First let's understand what 7's target is. It's not so much desktop Linux as a particular Linux distro -- Ubuntu -- that targets the desktop.
Some of these reasons are technological, others social. But the biggest reason is a business reason:
Ubuntu has an entrepreneur at the helm. Microsoft beat IBM because it had Bill Gates up against a bunch of suits. Now Microsoft is a bunch of suits and Ubuntu has Mark Shuttleworth.
Ubuntu has more server compatibility. Linux continues to beat Windows on the server, and servers (in the form of clouds) are becoming dominant over clients.
Ubuntu's friends will not desert it. HP and Dell have gotten a taste of freedom from Microsoft tyranny. They won't give that up easily. They will continue seeking product line niches where Ubuntu can succeed.
The Netbook will continue to evolve. The "no moving parts" PC is still at Version 1.0. There is a niche for a cheap, profitable "online machine" that can be used in Airports, hotel rooms and sandy deserts.
Applications will come. It's true there are more Windows apps than Linux, by a logarithmic factor. But many are being ported, and the developed world will create many more.
Windows is losing the mobility wars. Linux is playing well, Apple is winning big, RIM is hanging in. Where's Windows? PCs are servers to mobile clients. The clients will tire of waiting.
The open source model. Software development has become like the old Steve Jackson game Ogre, and Microsoft's the Ogre. Ubuntu and other open source pieces are small, but there are a lot of them, and they can work together. Or as Kermit said in The Muppet Movie "who are your friends, Doc?"
This does not mean that Microsoft will cease to be a desktop player, that Ubuntu is going to take over. Far from it. Ubuntu will retain enough interest to stay in the game, that's all it needs to do.
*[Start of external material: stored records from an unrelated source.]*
Estimates, from a fitted model

For each compound: ML-estimated formation enthalpy [eV/atom]; ML-estimated melting point T_m [kelvin]; ML-estimated shear modulus [GPa]
Mg4Zr3SiGe4 | -0.61 1736 65
LiSi2 | -0.12 1113 38
gadolinium dichloride (Fm-3m) | -2.38 1126 16
Li8ZrGaBrO7 | -2.43 1500 48
K3Yb4MoNO9 | -2.77 1764 41
BaGe2Rh2 | -0.78 1628 43
Cu5Ge2Te3.5S3.5 | -0.27 952 25
aluminum vanadate | -2.80 1476 68
thulium(III) bromide | -2.16 1174 9
strontium sulfite | -2.45 1249 28
PdBr4 | -0.26 423 7.2
Co5As6H22N2O22 | -1.04 674 18
WFeS4 | -0.58 1286 28
Na11O3 | -0.79 685 6.1
TiK2Br6 | -1.70 815 7.2
Sc3ReS8 | -1.49 1498 31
A fitted model's guesses for possibly hypothetical materials (not calculations).

CsCoNb2S6 (P-62m)
functional: ML-r²SCAN+rVV10
Young's modulus: 46.7 GPa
Predictions of a model fitted to DFT for materials that may not exist (not simulated directly)

| crystal | symmetry | method | spectral width of the hyperbolic regime [eV] |
|---|---|---|---|
| orthorhombic Nd5Ge2Te2 | Cmce | ML-r2SCAN+rVV10 | 0.000 |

Sr on Ga2AsSb(110) was studied in ML-r2SCAN, where its interfacial energy per unit area (γ$_{int}$) equals -2.4 J/m².
an YZn contact to Si (110) was studied in ML-r2SCAN, where its interfacial energy per unit area (γ$_{int}$) equals -0.3 J/m².
Ru2Si on AlGaSb2(110) was studied in ML-r2SCAN, where its interfacial energy per unit area (γ$_{int}$) equals 0.7 J/m².
Within ML-r2SCAN, a Nb$_3$Sn contact to O-terminated diamond (001) is found to have an interfacial energy per unit area (γ$_{int}$) of -3.8 J/m².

Surrogate-model predictions for known or invented materials (not simulated directly)

[ML-r2SCAN] cubic gadolinium fluoride [Fm-3m], (331) slab, from the bulk band edges: ionization potential = 9.13 eV
[ML-r2SCAN] LiVSe2 [C2/m], (20-1) surface: work function = 4.39 eV
[ML-r2SCAN] tetragonal AgBAl4S8 [P-42m]: electronic permittivity = 4.93
[ML-RPBE] cubic Fe3Be [Fm-3m], (110) slab: adsorption energy of H by RPBE = -0.61 eV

Ubuntu is doing fine with its present market share. How much more can it get over the next year? Perhaps just a little. I suspect this will be a year when desktop Linux consolidates around Ubuntu, so some gain is nearly assured.
Microsoft will also not disappear under the open source onslaught, just as IBM did not disappear under the weight of Microsoft. But it will change.
It will be fun to watch how it changes, and when. It has yet to see the need, but when Ubuntu fails to fall under the weight of Windows 7 perhaps it will.